I ALWAYS eat when I'm anxious (which is all the time). I'm CONSTANTLY nibbling, like a farm animal!. I also prefer sugary things, and especially if has chocolate. I notice that my mood is lower generally, if i haven't had some really sugary/chocolatey stuff for a few days.
I'm skinny (a bit underweight), due to my very high metabolism (& stress), and my self-esteem definately is lower because of it. But looking on the bright side, i can eat as much as whatever i want without the weight-gaining issue that most people have (but i still want to be healthy, and not get diabetes.., so above is not strictly true).
Chocolate is definitely my drug of choice :
:.
I have high metabolism too which is the only reason I'm not obese (yet). I still should lose weight but most of all I should somehow put a stop at this blood sugar/mood roller-coaster ride I've been having for years.
If I don't get sweets, it really makes me anxiety worse and makes me tired.
Unfortunately I have zero willpower so I can't deal with the "withdrawal".
Thank you for your weight loss tips. Unfortunately, I know a lot about losing weight in theory. I just don't have the will. So nobody can help me. It's all up to me.
I used to, a lot.
Then I got tired of it, so I've been saying no to myself and distracting myself with some other means, like coming on here, going for a walk. Except the times I do give in are when I'm incredibly depressed. One could even say sulking. Especially if I'm really lonely!

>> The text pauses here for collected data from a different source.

formula	space group	case	method	remark	result
amorphous SiO2 surface at a coverage of 4.1 OH per nm²	-	Hf atom (in H2HfO2; bonded to 2 O, and to 3 O of the surface) of the adsorbed product of the step O-H* + O-Hf(OH)3* → (O)2Hf(OH)2* + H2O (earlier: HfCl4 binds at O-H and loses Cl as HCl, then H2O replaces the grafted group's Cl with OH, releasing HCl (three times)), coverage = 0.69/nm2	PBEsol ΔSCF on r2SCAN+rVV10 geometries	its lab check passed, but had no case like this; one small patch, and a learned potential made the glass; the surface is metastable, as it has a lower form; its calibration, in a metal, may not carry over; the product may have lower forms; less sure for a transition metal in a compound	Hf 4f7/2 XPS binding energy referred to the vacuum level of the surface before adsorption and calibrated to a single measured peak 22.71 eV
Cu	Fm-3m	cleavage through a sheet of Ru on Cu sites in the (111) plane, 4.52 Ru per nm² or 1 per 4 primitive cells of the plane, neutral cell, cut between atomic planes 2.06 Å apart	r²SCAN	-	energy per unit area to pull the two halves far apart without relaxation 3.379 J m⁻²
CO2 adsorbed on Ru(0001) precovered with 9.8 O per nm²	-	1.02 nm² cell	RPBE//rev-vdW-DF2	the same calculation in rev-vdW-DF2 missed its lab check on clean surfaces	surface binding energy of the adsorbate, Eb (negative if bound) 0.07 eV
interstitial Si inside the layer in free-standing monolayer 2H-WSe2	-	-	r2SCAN+rVV10	-	thermodynamically stable charge state with the Fermi level at mid-gap 0.00 e
InGaZnO4 in a low-density amorphous state at 5.53 g/cm³	-	In atom (bonded to 5 O at 2.07 to 2.49 Å), no defects, quench #7	LAK on r2SCAN geometries	such values missed their lab check, which had only other elements; a learned potential made the glass	C_Q(¹¹⁵In) 149 MHz
a-Ta2O5 with a surface OH coverage of 4.7 per nm²	-	reaction O-H* + Si(nPr)(OMe)3 → O-Si(nPr)(OMe)2* + MeOH (Si(nPr)(OMe)3 = trimethoxy(propyl)silane), slab cell with a surface area of 1.27 nm²	r2SCAN+rVV10	not checked against measurements; one patch of a glass that a learned potential made; other bonds change too; the slab has a lower form	reaction energy from the separated reactants to the adsorbed products -1.92 eV; ΔEr for non-interacting reactants going to non-interacting products -1.11 eV; desorption energy E_des of the gas-phase product 0.81 eV
molecule of H2 occupying an interstice in an amorphous oxide of In and Ga in the atomic ratio 1:1	-	Fermi energy at the conduction band edge, relative to gaseous H2	HISS	a learned potential made the glass; not checked against measurements	std. dev. of E_form among sites neighboring voids where H2 does not dissociate (charge 0) 0.19 eV
wurtzite AlN with Y on 16.7% of the cation sites	-	(0001) film at +1% biaxial strain, one quasi-random Al40Y8N48 cell, single domain	r2SCAN+rVV10	-	clamped-ion piezoelectric constant e33 -0.44 C/m²; e33 (internal-strain contribution) 2.41 C/m²; frozen-ion elastic constant C33 394 GPa
In-Ga-O in the amorphous phase (In:Ga at. ratio 3:1)	-	O atom (bonded to 4 In; 3.86 Å from the defect) at interstitial H (charge -1; as a hydroxyl; nearest metals In at 2.6 Å, In at 2.6 Å, In at 2.6 Å, In at 2.8 Å and In at 3.1 Å)	HSE06 on r2SCAN geometries	such values missed their lab check; a learned potential made the glass; it may ionize in a larger cell; metals trap two of the electrons, and in HSE06 such forms are almost never as stable as charge +1; includes a lasting rearrangement of the glass	nuclear quadrupole coupling constant C_Q of ¹⁷O 1.64 MHz
TaSi2	P6222	Zn on Ta's site	r²SCAN	not checked against measurements	Zn impurity formation energy, referenced to bulk Zn and bulk Ta 3.88 eV
baddeleyite-type HfO2	-	defect pair of an interstitial N atom and an interstitial H atom, M_tot = 0 μ_B at q = +2, M_tot = 1 μ_B at q = +1, metastable state at q = +1	HISS	one charge is never the lowest (negative U); the host also self-traps holes; such values missed their lab check	luminescence band width at 0 K for capture of a hole by the defect with charge +1 0.56 eV
Zr(NEtMe)4 adsorbed on Si0.5Ge0.5(100)-(2×1), with one H on each dimer atom	-	adsorbed as the whole molecule, 0.41 per square nanometre	r2SCAN+rVV10	not checked against measurements; one random arrangement of the alloy	adsorption energy, negative when adsorption is favourable -0.75 eV
amorphous In-Ga-Zn oxide (In:Ga:Zn = 3:1:1)	-	11 O atoms (those within 4 Å of the defect) at an O vacancy (charge +2; the missing O was bonded to 3 In; nearest metals In at 2.1 Å, In at 2.2 Å, In at 2.3 Å, In at 3.2 Å and In at 3.3 Å)	r²SCAN	not checked against measurements; a learned potential made the glass; without the cell's charged background, about 0.2 eV higher per unit of positive charge	average defect-induced change in the initial-state O 1s binding energy of the same atoms 0.38 eV
monoclinic ZrO2	P21/c	Cl on O's site next to a vacancy of O, charge -2, spin 1/2, on the O site with 4 Zr at a mean 2.21 Å and the O site with 3 Zr at a mean 2.09 Å, about C1 symmetry, nucleus: Zr with 6 O at 2.08 to 2.28 Å, 3.28 Å from the atom with the most spin	r2SCAN on HSE06 geometries	-	net spin within the atom's Voronoi cell 0.090 electrons
intermediate of the gas-phase silylation Pt(CH3)2(cod) + SiH4 → Pt(SiH3)(CH3)(cod) + CH4	-	singlet, whose only reacting bonds are the old Pt-C and the new Pt-Si; cod: 1,5-cyclooctadiene	r2SCAN-D4//ωB97X-D3(BJ)	not checked against measurements	H_rel (298 K, separated reactants as zero) 9.7 kJ mol⁻¹
anatase TiO2:Al (2 Al replacing Ti, 1 O vacancy, 8-formula-unit cell)	-	lowest arrangement found, (101) film at +2% biaxial strain, space group P-1	r2SCAN+rVV10	not checked against measurements; for one orientation of the dopants	energy cost of straining the stress-free cell 19.8 meV per formula unit; average in-plane stress σ_avg (> 0 for tension) 4.9 GPa
the gas-phase reaction HfI4 + C6H5OH → Hf(OC6H5)I3 + HI	-	second reactant: a molecular model of a phenolic hydroxyl; surface modeled: an oxidised carbon mask, or a resist	transition-state theory with Eckart tunneling on PBE0-D3(BJ)//ωB97X-D3(BJ)	not checked against measurements	log10 k_HPL at 100 °C (k in cm³/molecule/s) -15.8; log10 k_HPL at 200 °C (k in cm³/molecule/s) -15.6; log10 k_HPL at 300 °C (k in cm³/molecule/s) -15.3; log10 k_HPL at 400 °C (k in cm³/molecule/s) -15.2
reaction HF + GeH4 → GeH3F + H2 in aqueous solution	-	solutes in molecular (undissociated) form, 1 M in pure water, implicit solvation only	r2SCAN-D4/SMD//B3LYP-D4	checked against only a few measurements; the continuum hydrates HF too weakly	ΔG_rxn at 25 °C -33.8 kJ mol⁻¹
clean molybdenum (110) surface	-	reaction triazole → C2H3N3* (with its ring open; triazole = 1,2,4-triazole), slab cell with a surface area of 1.12 nm²	optB88-vdW//r2SCAN+rVV10	r2SCAN+rVV10 missed its lab check on barriers	activation barrier relative to the adsorbed state 0.28 eV; transition-state energy relative to the separated reactants -1.76 eV
nonpolar orthorhombic Pbcn polymorph of HfO2 at cation fractions of 6.25% Sc and 6.25% Ta	-	no applied stress, one SQS realization with cell contents Hf28Sc2Ta2O64	r²SCAN	not checked against measurements	smallest pseudocubic lattice constant 4.890 angstrom; intermediate pseudocubic lattice parameter 5.213 angstrom; longest pseudocubic axis 5.734 angstrom
orthorhombic ZrSi2	No. 63	Si excess of 0.2 at.%	RPBE + transition-state theory with r2SCAN vibrations	the same calculation in r2SCAN missed its lab check on diffusion in compounds; a lower path may exist	local Arrhenius slope −kB ∂ln D/∂(1/T) at 300 °C for net-transport, non-tracer D of whole formula units along b 4.80 eV; base-10 logarithm of the formula-unit diffusion coefficient for net, non-tracer transport along [010], in cm²/s, at 100 °C -67.5; base-10 logarithm of the formula-unit diffusion coefficient for net, non-tracer transport along [010], in cm²/s, at 300 °C -44.9; base-10 logarithm of the formula-unit diffusion coefficient for net, non-tracer transport along [010], in cm²/s, at 400 °C -38.6
the gas-phase protolysis Ir(EtCp)(cod) + HCl → Ir(cod)Cl + EtCpH	-	EtCpH: 1-ethylcyclopentadiene, cod: 1,5-cyclooctadiene	transition-state theory with Eckart tunneling on r2SCAN-D4//ωB97X-D3(BJ)	the same calculation in ωB97M-V missed its lab check on rates	log10 k_HPL at 100 °C (k in cm³/molecule/s) -24.3; log10 k_HPL at 200 °C (k in cm³/molecule/s) -22.0; log10 k_HPL at 300 °C (k in cm³/molecule/s) -20.5; log10 k_HPL at 400 °C (k in cm³/molecule/s) -19.5
clean Si(001)-(2×1) surface	-	reaction BH3(g) → BH2* + H* (dissociative adsorption) at neighbouring atoms of two dimers in one row (bare Si and bare Si), lateral cell area of 2.36 nm²	rev-vdW-DF2//r2SCAN+rVV10	not checked against measurements	adsorption energy before reaction, E(adsorbed) − E(separated) -1.95 eV; E(product, best site found) − E(separated reactants) -2.27 eV
gaseous ZrHF2⁻	-	singlet, anion of: difluorohydridozirconium	B2GP-PLYP-D3(BJ)//ωB97X-D3(BJ)	-	E(triplet) − E(singlet) 0.20 eV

tetragonal Al5Ni2RuTi2 (#123)
functional: r²SCAN
density of states within about 0.2 eV of the Fermi level: 0.546 states/eV per atom

monoclinic Ir2Y5LaO14 (#12)
functional: SevenNet-0 (machine-learned potential)
elastic Debye temperature: 431.4 K

ScZrIrAg (F-43m), neutral Ag vacancy, 32-atom cell
functional: r2SCAN+SOC
density of states within about 0.4 eV of the Fermi level: 0.693 states/eV per atom

monoclinic Zn4Pt4Sr3 (#12), In incorporated on the Zn sublattice (In_{Zn}) (4-fold site), 1 in 12
functional: PBEsol
density of states within about 0.4 eV of the Fermi level: 0.375 states/eV per atom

DFT results

crystal & theory & remark & result \\
\hline
cubic AuZn(111)/β-Ta2N(0001) interface & r²SCAN+rVV10 & - & interfacial work of separation 3.61 J/m²; shortest interatomic distance across the interface 2.68 Å; contact potential difference -0.33 eV \\
m-LaVO4(001)/marcasite-type osmium diantimonide (010) interface & r²SCAN+rVV10 & - & interfacial work of separation 0.44 J/m²; shortest interatomic distance across the interface 2.14 Å; interfacial dipole energy -0.18 eV \\
Pbca PdS2(001) on Fm-3m BaO(100) & r²SCAN+rVV10 & - & interfacial work of separation 0.49 J/m²; shortest interatomic distance across the interface 3.31 Å; interfacial dipole energy 1.32 eV \\
stannite-type Cu2CdSnTe4(101)/tetragonal tin dioxide (110) interface & r²SCAN+rVV10 & - & interfacial work of separation 1.16 J/m²; shortest interatomic distance across the interface 1.99 Å; interfacial dipole energy -1.08 eV \\
tetragonal tin(100)/α-SrTa2O6(100) interface & r²SCAN+rVV10 & this method failed a lab check: work of separation & interfacial work of separation 0.57 J/m² \\
titanium dioxide (112) (I4_1/amd)/tetragonal InGaP2(112) [zincblende (110)] interface & r²SCAN+rVV10 & - & interfacial work of separation 0.52 J/m²; shortest interatomic distance across the interface 1.65 Å; interfacial dipole energy 0.78 eV \\
3R-CuCrO2(1-102)/cubic zirconia(110) interface & r²SCAN+rVV10 & - & interfacial work of separation 1.34 J/m²; shortest interatomic distance across the interface 1.89 Å; interfacial dipole energy 1.00 eV \\
CrB-type nickel monoboride (111)/cubic gallium phosphide (110) interface & r²SCAN+rVV10 & this method failed a lab check: work of separation & interfacial work of separation 1.41 J/m² \\
P42/mnm RuO2(100) on Cmcm La3TaO7(001) & r²SCAN+rVV10 & this method failed a lab check: work of separation & interfacial work of separation 1.38 J/m² \\
tetragonal niobium tetratelluride (110)/monoclinic niobium pentoxide (001) interface & r²SCAN+rVV10 & this method failed a lab check: work of separation & interfacial work of separation 0.22 J/m² \\
orthorhombic CaTi2O4(001)/hexagonal molybdenum diselenide (0001) interface & r²SCAN+rVV10 & this method failed a lab check: work of separation & interfacial work of separation 1.18 J/m² \\
cubic lanthanum hexaboride (111)/hexagonal strontium(0001) interface & r²SCAN+rVV10 & - & interfacial work of separation 1.40 J/m²; shortest interatomic distance across the interface 2.74 Å; contact potential difference 1.25 eV \\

So to avoid eating I've begun to learn to eat when I feel actual hunger, and not an emotional need. Separate the two.
Sometimes doing something physical works better. Like turning up your favourite music and dancing.... as embarrassing as it is, nobody will be around so why not?
Congratulations for your success!
I know I have big issues with separating real hunger and emotional need. I haven't found any way to really ease the anxiety enough to not succumb to binge eating. Exercising, music, drawing, reading, going out, eating something healthy, drinking tea, it's all good but no good enough. It works at a good day, not at a bad day. And since I've given up, I always think "what's the point?".
I do this too... Haven't over the last 2-3 days though which, sadly, is really good for me... The only reason I have stopped is because I'm trying to lose weight. I was at my wits end and just decided that's not what I want to be anymore. Mindless eating when food is not what I am lacking. Weight can really contribute to another reason to stay in the house, another reason to hate yourself, another reason to not live the life you want. Do you do other things while you eat? Like are you on the computer when you eat? Because if you can learn to get absorbed in one thing at a time, then you can distract yourself from needing food. hhhm...... I can't help much because I need a lot of help with this too.
The longest diet I had lasted for five days. Nowadays I know I can do one day only. Then my blood sugar crashes and I feel so bad I will over eat.
It is a vicious cycle, isn't it?
Feel anxious, eat, get fat, feel anxious about being fat, eat some more.
It's would be hilarious if it wasn't so damn depressing.
Although, I'm so ugly that even as a thin lady it wouldn't much matter. Which of course is a bad excuse - I should care more about my mental and physical health!
I am sorry you overeat. I worry about you over drinking alone in your apartment. Try to avoid that ok? I find if I am anxious and feel depressed, meditating-or practicing mindfulness helps me some... also I have taken up working-out on my never used exercise equipment as of the last few weeks. That eases stress and tension and gives my body a chemical high naturally while I get to look better physically. Try physical activity over food or drinking anyday
Sugar is "crack" basically and eats out your insides be careful.
Sugar is indeed "crack" for me.
I try to keep my drinking at sensible amounts. Although sometimes I feel "sensible" is missing from my vocabulary, lol. ;I
think I should try to exercise more regularly.Especially now that it's christmas coming and all. Just thinking about all the chocolate makes me both very happy and sick rolleyess:.